Tuesday 17 May 2011

True Bloods Alexander Skarsgard 'GQ' Magazine Photoshoot And Interview





Taken from GQ

It's hard enough on a healthy male ego just kind of standing around a guy like Alexander Skarsgård, whose Viking physique, showcased to such great effect on HBO's True Blood, tends to make one feel small and soft and generally shabby in comparison. One does not need the extra discomfort of being humiliated by his dad. Skarsgård's father, Stellan, happens to be Sweden's biggest movie star, best known on these shores as the quadriplegic roughneck in Lars von Trier's Breaking the Waves or as the Swedish travel writer performing off-key ABBA songs in Mamma Mia!, depending on how you like to think of yourself. I'd called Stellan in Stockholm and informed him I was going whale-watching with his son. "Ever since he went whale-watching, he won't stop talking about it. Everybody has to go! It's a plague!" he affectionately complained. Then came the setup: "Listen," he said, the lugubrious voice oozing authority. "Bring a sweater. It's cold out there."

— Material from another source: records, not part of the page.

Ba 3.211 -6.07 -8.529
O 6.369 -4.485 -8.54
Ba 8.999 -3.405 -8.539
O 6.34 -1.569 -8.539
O 1.099 -1.459 -8.537
Bi 5.3 -9.101 -7.465
Bi 5.299 -3.034 -7.464
Ba 12.107 -8.723 -6.391
O 4.229 -7.65 -6.392
Ba 7.398 -6.066 -6.398
O 4.232 -4.487 -6.39
Ba 1.594 -3.41 -6.385
O 4.254 -1.572 -6.387
O -0.988 -1.464 -6.385
O 9.511 -7.659 -6.193
O 9.508 -4.481 -6.194
O 6.785 -9.053 -5.96
O 6.783 -3.071 -5.959
O 1.811 -6.066 -5.944
Y 8.759 -2.971 -4.961
Y 3.504 -0.063 -4.958
Y 3.633 -6.067 -4.913
O 5.698 -6.073 -4.089
Ba 10.491 -6.065 -4.143
O 10.811 -3.006 -3.998
O 5.559 -0.036 -4
Ba 5.27 -3.026 -3.739
Ba 0.019 -0.005 -3.739
O 8.128 -7.593 -3.463
O 13.424 -7.632 -3.507
O 2.918 -4.505 -3.503
O 8.12 -4.539 -3.465
O 2.863 -1.564 -3.455
O 8.123 -1.467 -3.455
Bi 12.277 -9.061 -2.488
Bi 7.022 -6.067 -2.489
Bi 1.767 -3.075 -2.487
O 5.926 -7.597 -1.511
O 11.126 -7.628 -1.477
O 5.919 -4.541 -1.513
O 11.13 -4.507 -1.471
O 0.664 -1.567 -1.522
O 5.924 -1.466 -1.521
Ba 8.771 -3.028 -1.237
Ba 3.519 -0.006 -1.237
O 3.23 -2.997 -0.975
O 8.486 -0.026 -0.976
O 8.346 -6.063 -0.889
Ba 3.549 -6.07 -0.826
Y 10.412 -6.069 -0.065
Y 5.284 -2.968 -0.017
Y 0.031 -0.063 -0.015

One Bi vacancy (Ba12Bi5O36Y6, charge -4, atomic moments summing to 1 μB), loosely relaxed in r2SCAN:
59
Lattice="10.5083 0 -0.0002 5.2541 -9.1033 -0.0001 -3.4422 0 -9.9501" pbc="T T T"
O 3.805 -9.067 -8.957
O 3.805 -3.08 -8.959
O 8.804 -6.07 -8.939
O 11.58 -7.64 -8.732
O 1.069 -4.493 -8.732
Ba 8.975 -8.776 -8.555
Ba 8.977 -3.363 -8.558
O 6.363 -7.65 -8.546
Ba 3.247 -6.066 -8.548
O 6.369 -4.483 -8.543
O 6.33 -1.557 -8.539
O 1.089 -1.469 -8.537
Bi 5.301 -9.101 -7.465
Bi 5.299 -3.034 -7.464
Ba 12.127 -8.769 -6.367
O 4.23 -7.652 -6.387
Ba 7.357 -6.07 -6.387
O 4.236 -4.488 -6.385
Ba 1.621 -3.367 -6.368
O 4.261 -1.563 -6.387
O -0.979 -1.476 -6.386
O 9.535 -7.642 -6.196
O 9.53 -4.495 -6.196
O 6.795 -9.048 -5.968
O 1.799 -6.067 -5.984
O 6.795 -3.077 -5.97
Y 8.759 -2.973 -4.954
Y 3.505 -0.058 -4.955
Y 3.628 -6.068 -4.922
O 5.675 -6.074 -4.083
Ba 10.509 -6.066 -4.101
O 10.808 -3.015 -3.992
O 5.554 -0.026 -3.992
Ba 5.27 -3.021 -3.734
Ba 0.015 -0.01 -3.732
O 8.124 -7.582 -3.474
O 13.399 -7.628 -3.524
O 8.117 -4.552 -3.477
O 2.894 -4.506 -3.521
O 2.861 -1.558 -3.468
O 8.122 -1.472 -3.467
Bi 12.278 -9.07 -2.489
Bi 7.021 -6.068 -2.489
Bi 1.767 -3.065 -2.488
O 5.93 -7.587 -1.502
O 11.151 -7.627 -1.457
O 5.923 -4.552 -1.505
O 11.155 -4.51 -1.454
O 0.665 -1.563 -1.51
O 5.926 -1.47 -1.509
Ba 8.773 -3.023 -1.242
Ba 3.516 -0.011 -1.24
O 3.233 -3.005 -0.983
O 8.487 -0.018 -0.982
Ba 3.543 -6.068 -0.872
O 8.372 -6.062 -0.898
Y 10.417 -6.068 -0.053
Y 5.284 -2.974 -0.023
Y 0.03 -0.06 -0.024

One interstitial O atom (Ba12Bi6O37Y6, charge -2), loosely relaxed in r2SCAN:
61
Lattice="10.5083 0 -0.0002 5.2541 -9.1033 -0.0001 -3.4422 0 -9.9501" pbc="T T T"
Y 1.776 -9.02 -9.933
Y 1.681 -3.227 -9.775
O 1.423 -5.446 -9.357
O 8.993 -5.987 -8.953
O 3.737 -9.039 -8.896
O 3.683 -3.131 -8.816
O 1.139 -1.221 -8.765
Ba 8.845 -9.01 -8.667
Ba 8.671 -2.965 -8.704
O 6.218 -1.574 -8.665
Ba 3.709 -6.108 -8.617
O 6.309 -7.508 -8.496
O 6.289 -4.507 -8.549
O 11.364 -7.805 -8.37
O 0.465 -3.721 -7.949
Bi 10.65 -5.871 -7.626
Bi 5.32 -9.091 -7.482
Bi 5.278 -3.007 -7.464
O 4.296 -1.492 -6.379
O -1.011 -1.419 -6.378
O 4.307 -7.621 -6.342
O 9.564 -7.484 -6.346
O 4.364 -4.473 -6.278
Ba 12.254 -9.043 -6.235
Ba 7.097 -6.066 -6.221
O 1.668 -5.956 -6.15
O 9.388 -4.785 -6.176
Ba 1.906 -2.931 -6.088
O 6.849 -2.93 -6.067
O 1.584 -0.013 -6.015
Y 8.801 -9.012 -4.995
Y 3.533 -6.052 -4.989
Y 8.797 -3.033 -5.018
O 5.457 -6.08 -3.917
Ba 10.48 -6.024 -3.88
O 10.734 -2.946 -3.947
O 5.459 -0.035 -3.923
Ba 5.244 -9.084 -3.724
O 13.214 -7.653 -3.684
Ba 5.273 -2.993 -3.699
O 8.045 -7.5 -3.581
O 8.066 -4.578 -3.593
O 2.743 -4.475 -3.618
O 8.045 -1.492 -3.559
O 2.791 -1.507 -3.55
Bi 7.002 -6.027 -2.48
Bi 1.731 -2.995 -2.477
Bi 6.987 -0.014 -2.486
O 6.092 -4.38 -1.574
O 5.982 -7.566 -1.468
O 11.166 -4.488 -1.465
O 11.226 -7.604 -1.417
Ba 3.442 -6.086 -1.388
O 0.717 -1.517 -1.38
O 6 -1.499 -1.381
Ba 8.646 -3.005 -1.242
Ba 3.549 -0.043 -1.227
O 13.804 -9.016 -1.089
O 8.521 -6.061 -1.022
O 3.249 -3.053 -1.031
Y 10.5 -6.035 -0.035

One interstitial O atom (Ba12Bi6O37Y6, charge -1, atomic moments summing to 0.9 μB), loosely relaxed in r2SCAN:
61
Lattice="10.5083 0 -0.0002 5.2541 -9.1033 -0.0001 -3.4422 0 -9.9501" pbc="T T T"
Y 1.781 -9.039 -9.939
Y 1.737 -3.122 -9.861
O 1.36 -5.299 -9.254
O 3.742 -9.05 -8.899
O 9.008 -6.005 -8.936
O 3.699 -3.111 -8.839
Ba 8.835 -9.04 -8.693
Ba 8.67 -2.972 -8.729
O 1.149 -1.243 -8.732
Ba 3.701 -6.111 -8.628
O 6.295 -4.509 -8.55
O 6.232 -1.567 -8.648
O 6.294 -7.51 -8.495
O 11.405 -7.752 -8.399
O 0.535 -3.829 -8.061
Bi 5.315 -9.091 -7.481
Bi 10.575 -5.977 -7.532
Bi 5.281 -3.012 -7.467
O -0.967 -1.489 -6.424
O 4.284 -1.504 -6.381
O 4.278 -7.641 -6.339
O 9.545 -7.502 -6.347
O 4.351 -4.486 -6.297
Ba 12.274 -9.079 -6.235
Ba 7.064 -6.054 -6.212
O 9.407 -4.753 -6.21
O 1.638 -5.949 -6.138
Ba 1.893 -2.934 -6.096
O 6.846 -2.938 -6.064
O 1.573 -0.004 -6.012
Y 8.787 -9.037 -4.981
Y 3.524 -6.055 -4.986
Y 8.79 -3.028 -5.006
O 5.454 -6.084 -3.915
O 10.729 -2.959 -3.937
O 5.46 -0.023 -3.924
Ba 10.486 -6.029 -3.813
Ba 5.247 -9.069 -3.713
O 13.217 -7.635 -3.668
Ba 5.274 -2.995 -3.715
O 8.021 -7.527 -3.562
O 8.066 -4.587 -3.602
O 2.739 -4.48 -3.618
O 2.792 -1.523 -3.57
O 8.043 -1.472 -3.581
Bi 7.005 -6.024 -2.482
Bi 1.737 -2.995 -2.483
Bi 6.992 0 -2.492
O 6.079 -4.396 -1.566
O 11.231 -7.599 -1.414
O 5.951 -7.49 -1.392
Ba 3.431 -6.075 -1.385
O 11.192 -4.48 -1.432
O 0.735 -1.502 -1.391
O 6.005 -1.486 -1.384
Ba 8.675 -3.007 -1.259
Ba 3.541 -0.022 -1.234
O 13.808 -9.028 -1.092
O 8.533 -6.052 -1.032
O 3.264 -3.031 -1.047
Y 10.5 -6.042 -0.023

One interstitial Ba atom (Ba13Bi6O36Y6, charge +2), loosely relaxed in r2SCAN:
61
Lattice="10.5083 0 -0.0002 5.2541 -9.1033 -0.0001 -3.4422 0 -9.9501" pbc="T T T"
Y 1.818 -3.093 -9.935
O 9.102 -6.413 -8.993
Ba 3.713 -0.29 -8.995
O 6.078 -7.751 -8.906
O 3.768 -3.223 -8.914
O 6.165 -1.581 -8.773
O -1.591 -0.289 -8.792
Ba 3.689 -6.058 -8.729
Ba 8.806 -3.097 -8.725
O 1.313 -7.436 -8.616
O 0.786 -4.437 -8.574
O 1.141 -1.463 -8.646
O 6.401 -4.661 -8.35
Bi 10.654 -6.082 -7.524
Bi 5.288 -3.002 -7.519
Bi 0.023 -0.103 -7.523
Ba 7.658 -7.066 -7.092
O 4.226 -1.52 -6.507
O 9.969 -7.75 -6.368
O 4.448 -7.596 -6.384
O -0.82 -1.6 -6.362
O 9.278 -4.848 -6.344
O 4.254 -4.385 -6.25
Ba 7.072 -0.017 -6.259
Ba 1.838 -2.992 -6.239
O 1.634 -5.828 -6.116
O 6.858 -2.709 -6.086
O 1.643 -0.151 -6.135
Ba 6.508 -5.105 -5.439
Y 3.438 -6.081 -4.981
Y 8.858 -2.984 -4.97
Y 3.594 -0.066 -4.968
O 7.992 -7.313 -3.899
O 10.692 -3.251 -3.869
Ba 5.345 -9.066 -3.752
O 13.019 -7.613 -3.809
Ba 10.522 -6.076 -3.816
O 5.398 -0.236 -3.808
O 2.648 -1.526 -3.679
O 5.231 -6.228 -3.571
O 2.802 -4.506 -3.568
O 8.194 -1.381 -3.637
O 7.756 -4.331 -3.454
Ba 5.14 -2.885 -3.463
Bi 1.762 -3.036 -2.501
Bi 7.061 -0.003 -2.546
Bi 7.037 -6.079 -2.415
O 11.217 -7.661 -1.493
O 0.711 -1.577 -1.455
O 6.428 -7.723 -1.334
Ba 3.506 -6.066 -1.298
Ba 8.804 -3.015 -1.319
O 6.265 -1.553 -1.329
O 13.942 -8.883 -1.228
O 8.703 -5.865 -1.211
O 5.938 -4.765 -1.225
O 11.455 -4.491 -1.242
O 3.43 -2.863 -1.215
Ba 3.544 -0.052 -1.216
Y 10.543 -6.082 -0.143
Y 5.311 -9.094 -0.049

One interstitial Y atom (Ba12Bi6O36Y7, charge +3), loosely relaxed in r2SCAN:
61
Lattice="10.5083 0 -0.0002 5.2541 -9.1033 -0.0001 -3.4422 0 -9.9501" pbc="T T T"
Y 9.212 -4.433 -9.408
O 9.029 -6.481 -8.975
O 3.737 -8.941 -8.859
O 0.837 -4.781 -8.897
O 3.711 -3.322 -8.835
Ba 3.5 -6.139 -8.719
O 6.771 -4.298 -8.707
Ba 3.525 -0.075 -8.704
O 5.979 -1.418 -8.646
O 6.177 -7.485 -8.507
O 1.003 -1.47 -8.52
O 11.676 -7.62 -8.401
Ba 8.412 -2.123 -8.161
Bi 5.291 -3.048 -7.489
Bi 5.338 -9.008 -7.405
Bi 10.597 -6.166 -7.423
O 9.41 -4.455 -6.881
O 4.643 -4.671 -6.378
O 4.185 -7.652 -6.325
O 4.153 -1.685 -6.347
O 9.689 -7.513 -6.156
Ba 7.066 -6.074 -6.22
Ba 1.743 -2.981 -6.205
O 6.908 -8.905 -6.067
O 1.6 -5.751 -6.082
O 6.892 -2.725 -6.111
O -0.777 -1.401 -6.121
Ba 12.229 -8.985 -6.026
Y 3.536 -6.035 -5.024
Y 8.787 -3.053 -4.93
Y 3.505 -0.042 -4.944
O 5.408 -0.244 -3.862
O 5.381 -6.297 -3.849
O 7.874 -4.669 -3.834
O 10.657 -3.331 -3.821
Ba 5.313 -3.037 -3.779
Ba 0.008 -0.007 -3.76
O 13.039 -7.599 -3.712
Ba 10.504 -6.156 -3.675
O 2.911 -4.422 -3.604
O 2.572 -1.517 -3.578
O 8.09 -7.585 -3.511
O 8.07 -1.516 -3.54
Bi 7.013 -6.081 -2.54
Bi 1.742 -3.08 -2.492
Bi 6.97 -0.045 -2.49
Ba 3.676 -6.229 -1.587
O 5.95 -4.569 -1.518
O 11.047 -7.77 -1.437
O 11.584 -4.794 -1.357
O 6.109 -7.556 -1.33
O 0.668 -1.695 -1.289
O 6.135 -1.543 -1.286
Ba 3.425 -0.101 -1.268
O 13.822 -8.921 -1.158
Ba 8.724 -3.045 -1.223
O 8.542 -5.845 -1.129
O 3.192 -3.031 -0.905
Y 15.683 -9.036 -0.072
Y 10.347 -6.235 -0.086
Y 5.269 -3.064 -0.02

One interstitial Y atom (Ba12Bi6O36Y7, charge +2, atomic moments summing to 1 μB), loosely relaxed in r2SCAN:
61
Lattice="10.5083 0 -0.0002 5.2541 -9.1033 -0.0001 -3.4422 0 -9.9501" pbc="T T T"
Y 9.174 -4.436 -9.453
O 9.067 -6.506 -9.001
O 3.744 -8.971 -8.865
O 0.818 -4.747 -8.877
O 3.623 -3.319 -8.864
O 6.993 -4.359 -8.844
Ba 3.504 -6.116 -8.697
Ba 3.531 -0.08 -8.707
O 5.995 -1.315 -8.645
O 6.13 -7.443 -8.493
O 1.022 -1.436 -8.53
O 11.718 -7.573 -8.411
Ba 8.377 -2.161 -8.115
Bi 5.25 -3.036 -7.462
Bi 5.332 -9.006 -7.405
Bi 10.59 -6.156 -7.432
O 9.406 -4.475 -6.835
O 4.13 -7.698 -6.317
Ba 7.054 -6.033 -6.251
O 4.604 -4.731 -6.31
O 4.08 -1.646 -6.328
O 9.7 -7.524 -6.168
Ba 1.745 -3.004 -6.229
O 6.893 -8.833 -6.058
O 1.589 -5.757 -6.071
O -0.712 -1.428 -6.109
Ba 12.194 -8.989 -6.05
O 6.937 -2.661 -6.017
Y 3.524 -6.06 -5.007
Y 8.796 -3.049 -4.913
Y 3.492 -0.028 -4.943
O 5.406 -0.267 -3.866
O 5.383 -6.345 -3.838
O 7.859 -4.669 -3.835
O 10.667 -3.366 -3.825
Ba 5.316 -3.04 -3.802
Ba 0.008 -0.013 -3.754
O 13.008 -7.604 -3.7
Ba 10.507 -6.163 -3.693
O 2.944 -4.404 -3.62
O 2.533 -1.494 -3.584
O 8.122 -7.57 -3.485
O 8.12 -1.511 -3.497
Bi 7.015 -6.076 -2.533
Bi 1.742 -3.09 -2.509
Bi 6.97 -0.057 -2.487
Ba 3.692 -6.24 -1.586
O 5.916 -4.572 -1.54
O 11.022 -7.81 -1.439
O 11.653 -4.876 -1.437
O 6.148 -7.555 -1.319
O 0.65 -1.705 -1.306
O 6.147 -1.56 -1.295
Ba 3.413 -0.114 -1.261
O 13.828 -8.899 -1.161
Ba 8.717 -3.032 -1.17
O 8.542 -5.797 -1.121
O 3.174 -2.999 -0.923
Y 15.694 -9.032 -0.065
Y 10.354 -6.255 -0.102
Y 5.243 -3.062 -0.029

One interstitial Bi atom (Ba12Bi7O36Y6, charge +5), loosely relaxed in r2SCAN:
61
Lattice="10.5083 0 -0.0002 5.2541 -9.1033 -0.0001 -3.4422 0 -9.9501" pbc="T T T"
Y 1.84 -3.045 -9.936
Bi 9.195 -4.532 -9.404
O 0.77 -4.91 -9.053
O 9.081 -6.544 -9.004
O 3.779 -8.9 -8.888
O 7.153 -4.325 -8.891
O 3.697 -3.348 -8.801
Ba 3.509 -6.164 -8.723
O 5.919 -1.487 -8.681
Ba 3.487 -0.084 -8.718
O 6.195 -7.446 -8.467
O 1.036 -1.457 -8.498
O 11.713 -7.701 -8.347
Ba 8.401 -2.074 -8.178
Bi 5.338 -8.994 -7.396
Bi 10.654 -6.237 -7.413
Bi 5.188 -2.946 -7.389
O 9.448 -4.443 -7.123
O 4.671 -4.683 -6.438
O 4.186 -7.635 -6.306
O 4.065 -1.627 -6.313
Ba 7.046 -6.071 -6.187
Ba 1.684 -2.918 -6.157
O 6.905 -8.9 -6.05
O 9.665 -7.445 -6.105
O 1.614 -5.668 -6.116
O 6.861 -2.735 -6.124
O -0.782 -1.398 -6.115
Ba 12.264 -8.993 -5.968
Y 3.535 -6.011 -5.027
Y 8.762 -3.012 -4.91
Y 3.489 -0.005 -4.896
O 5.38 -6.257 -3.852
O 5.403 -0.232 -3.853
Ba 5.259 -9.081 -3.769
O 7.883 -4.654 -3.839
O 10.627 -3.368 -3.795
Ba 5.341 -3.025 -3.768
O 13.037 -7.59 -3.717
Ba 10.51 -6.166 -3.666
O 2.94 -4.364 -3.581
O 8.059 -1.507 -3.553
O 8.081 -7.547 -3.497
O 2.594 -1.502 -3.506
Bi 7.008 -6.047 -2.529
Bi 1.71 -3.069 -2.501
Bi 6.963 -0.048 -2.49
Ba 3.713 -6.276 -1.637
O 5.938 -4.539 -1.505
O 11.036 -7.805 -1.428
O 11.754 -4.911 -1.372
O 6.12 -7.557 -1.327
O 0.626 -1.72 -1.309
O 6.102 -1.558 -1.29
Ba 3.395 -0.068 -1.259
O 13.821 -8.948 -1.165
Ba 8.688 -3.015 -1.227
O 8.554 -5.803 -1.13
O 3.029 -3.014 -0.666
Y 15.683 -9.046 -0.09
Y 10.33 -6.3 -0.121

And so here I am, standing by the Long Beach docks in the brilliant sunshine of an eighty-five-degree California morning, dressed for the North Sea (winter hat, heavy sweater, windbreaker). Skarsgård the Younger is attired, appropriately, in a V-neck and light sweatshirt. His eyes take in my outfit, squint up at the sun. A dry smile plays about his lips. "You think you'll be warm enough?" he asks.

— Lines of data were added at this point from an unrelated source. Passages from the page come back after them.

Relaxed structures: Y2Ni2Sn

The outermost plane of Ni on both faces of a (010) film of Y2Ni2Sn was replaced by Pd, Pt or Au. The film has 20 atoms in its cell. They relaxed, at the in-plane lattice that an earlier step gave it.

A (010) film of Y2Ni2Sn, about 11 Å thick, relaxed in PBEsol:
20
Lattice="4.2181 0 0 0 8.2185 0 0 0 23.7079" pbc="T T F"
Ni 0 0 6.761
Y 2.109 1.751 7.642
Y 2.109 6.468 7.642
Sn 0 4.109 7.711
Ni 0 0 8.963
Ni 2.109 4.109 9.347
Sn 2.109 0 10.425
Y 0 2.46 10.468
Y 0 5.759 10.468
Ni 2.109 4.109 11.743
Ni 0 0 11.965
Y 2.109 1.649 13.24
Y 2.109 6.569 13.24
Sn 0 4.109 13.283
Ni 0 0 14.361
Ni 2.109 4.109 14.745
Sn 2.109 0 15.997
Y 0 2.358 16.066
Y 0 5.86 16.066
Ni 2.109 4.109 16.947

A (010) film of Y2Ni2Sn, about 11 Å thick, relaxed in r2SCAN:
20
Lattice="4.2181 0 0 0 8.2185 0 0 0 23.7079" pbc="T T F"
Ni 0 0 6.682
Y 2.109 1.767 7.556
Y 2.109 6.451 7.556
Sn 0 4.109 7.671
Ni 0 0 8.884
Ni 2.109 4.109 9.345
Sn 2.109 0 10.383
Y 0 2.46 10.446
Y 0 5.759 10.446
Ni 2.109 4.109 11.747
Ni 0 0 11.961
Y 2.109 1.65 13.262
Sn 0 4.109 13.324
Y 2.109 6.569 13.262
Ni 0 0 14.362
Ni 2.109 4.109 14.824
Sn 2.109 0 16.037
Y 0 2.342 16.152
Y 0 5.876 16.152
Ni 2.109 4.109 17.026

A (010) film of Y2Ni2Sn, about 11 Å thick, with Pd for the outermost Ni, relaxed in PBEsol:
20
Lattice="4.2181 0 0 0 8.2185 0 0 0 23.1866" pbc="T T F"
Pd 0 0 6.283
Y 2.109 1.766 7.377
Y 2.109 6.452 7.377
Sn 0 4.109 7.474
Ni 0 0 8.68
Ni 2.109 4.109 9.113
Sn 2.109 0 10.139
Y 0 2.46 10.219
Y 0 5.758 10.219
Ni 2.109 4.109 11.505
Ni 0 0 11.682
Y 2.109 1.649 12.967
Sn 0 4.109 13.047
Y 2.109 6.569 12.967
Ni 0 0 14.073
Ni 2.109 4.109 14.507
Sn 2.109 0 15.712
Y 0 2.343 15.81
Y 0 5.876 15.81
Pd 2.109 4.109 16.904

A (010) film of Y2Ni2Sn, about 11 Å thick, with Pd for the outermost Ni, relaxed in r2SCAN:
20
Lattice="4.2181 0 0 0 8.2185 0 0 0 23.1866" pbc="T T F"
Pd 0 0 6.18
Y 2.109 1.783 7.298
Y 2.109 6.436 7.298
Sn 0 4.109 7.437
Ni 0 0 8.596
Ni 2.109 4.109 9.115
Sn 2.109 0 10.092
Y 0 2.46 10.201
Y 0 5.759 10.201
Ni 2.109 4.109 11.511
Ni 0 0 11.676
Y 2.109 1.649 12.986
Y 2.109 6.569 12.986
Sn 0 4.109 13.094
Ni 0 0 14.071
Ni 2.109 4.109 14.591
Sn 2.109 0 15.75
Y 0 2.326 15.889
Y 0 5.892 15.889
Pd 2.109 4.109 17.007

A (010) film of Y2Ni2Sn, about 11 Å thick, with Pt for the outermost Ni, relaxed in PBEsol:
20
Lattice="4.2181 0 0 0 8.2185 0 0 0 23.1866" pbc="T T F"
Pt 0 0 6.368
Y 2.109 1.754 7.332
Y 2.109 6.465 7.332
Sn 0 4.109 7.47
Ni 0 0 8.748
Ni 2.109 4.109 9.098
Sn 2.109 0 10.159
Y 0 2.464 10.209
Y 0 5.754 10.209
Ni 2.109 4.109 11.495
Ni 0 0 11.692
Y 2.109 1.645 12.977
Sn 0 4.109 13.028
Y 2.109 6.573 12.977
Ni 0 0 14.088
Ni 2.109 4.109 14.438
Sn 2.109 0 15.716
Y 0 2.355 15.854
Y 0 5.863 15.854
Pt 2.109 4.109 16.819

A (010) film of Y2Ni2Sn, about 11 Å thick, with Pt for the outermost Ni, relaxed in r2SCAN:
20
Lattice="4.2181 0 0 0 8.2185 0 0 0 23.1866" pbc="T T F"
Pt 0 0 6.279
Y 2.109 1.776 7.25
Y 2.109 6.442 7.25
Sn 0 4.109 7.435
Ni 0 0 8.671
Ni 2.109 4.109 9.104
Sn 2.109 0 10.112
Y 0 2.465 10.192
Y 0 5.754 10.192
Ni 2.109 4.109 11.506
Ni 0 0 11.68
Y 2.109 1.645 12.995
Y 2.109 6.574 12.995
Sn 0 4.109 13.074
Ni 0 0 14.083
Ni 2.109 4.109 14.516
Sn 2.109 0 15.751
Y 0 2.333 15.937
Y 0 5.885 15.937
Pt 2.109 4.109 16.907

A (010) film of Y2Ni2Sn, about 11 Å thick, with Au for the outermost Ni, relaxed in PBEsol:
20
Lattice="4.2181 0 0 0 8.2185 0 0 0 23.1866" pbc="T T F"
Au 0 0 6.166
Y 2.109 1.782 7.425
Y 2.109 6.437 7.425
Sn 0 4.109 7.461
Ni 0 0 8.672
Ni 2.109 4.109 9.096
Sn 2.109 0 10.127
Y 0 2.461 10.228
Y 0 5.757 10.228
Ni 2.109 4.109 11.482
Ni 0 0 11.705
Y 2.109 1.648 12.959
Y 2.109 6.571 12.959
Sn 0 4.109 13.06
Ni 0 0 14.091
Ni 2.109 4.109 14.514
Sn 2.109 0 15.725
Y 0 2.328 15.761
Y 0 5.891 15.761
Au 2.109 4.109 17.021

A (010) film of Y2Ni2Sn, about 11 Å thick, with Au for the outermost Ni, relaxed in r2SCAN:
20
Lattice="4.2181 0 0 0 8.2185 0 0 0 23.1866" pbc="T T F"
Au 0 0 6.064
Y 2.109 1.792 7.339
Y 2.109 6.426 7.339
Sn 0 4.109 7.427
Ni 0 0 8.597
Ni 2.109 4.109 9.095
Sn 2.109 0 10.08
Y 0 2.461 10.206
Y 0 5.758 10.206
Ni 2.109 4.109 11.482
Ni 0 0 11.705
Y 2.109 1.648 12.981
Y 2.109 6.57 12.981
Sn 0 4.109 13.107
Ni 0 0 14.092
Ni 2.109 4.109 14.59
Sn 2.109 0 15.76
Y 0 2.317 15.848
Y 0 5.901 15.848
Au 2.109 4.109 17.123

As Stanley Kowalski might have put it: "Stelllaaaannn!"
Once at sea, I can only imagine, Skarsgård, 34, will form a trumpet with his hands and let forth a piercing ululation, summoning whales, which will arrive frolicking in Busby Berkeley formation, whereupon the Swede will strip shirtless and dive into the waves, breaking the surface several minutes later astride a newborn calf. I, meanwhile, will remain queasily deckbound, a homunculus sweating in my woolens.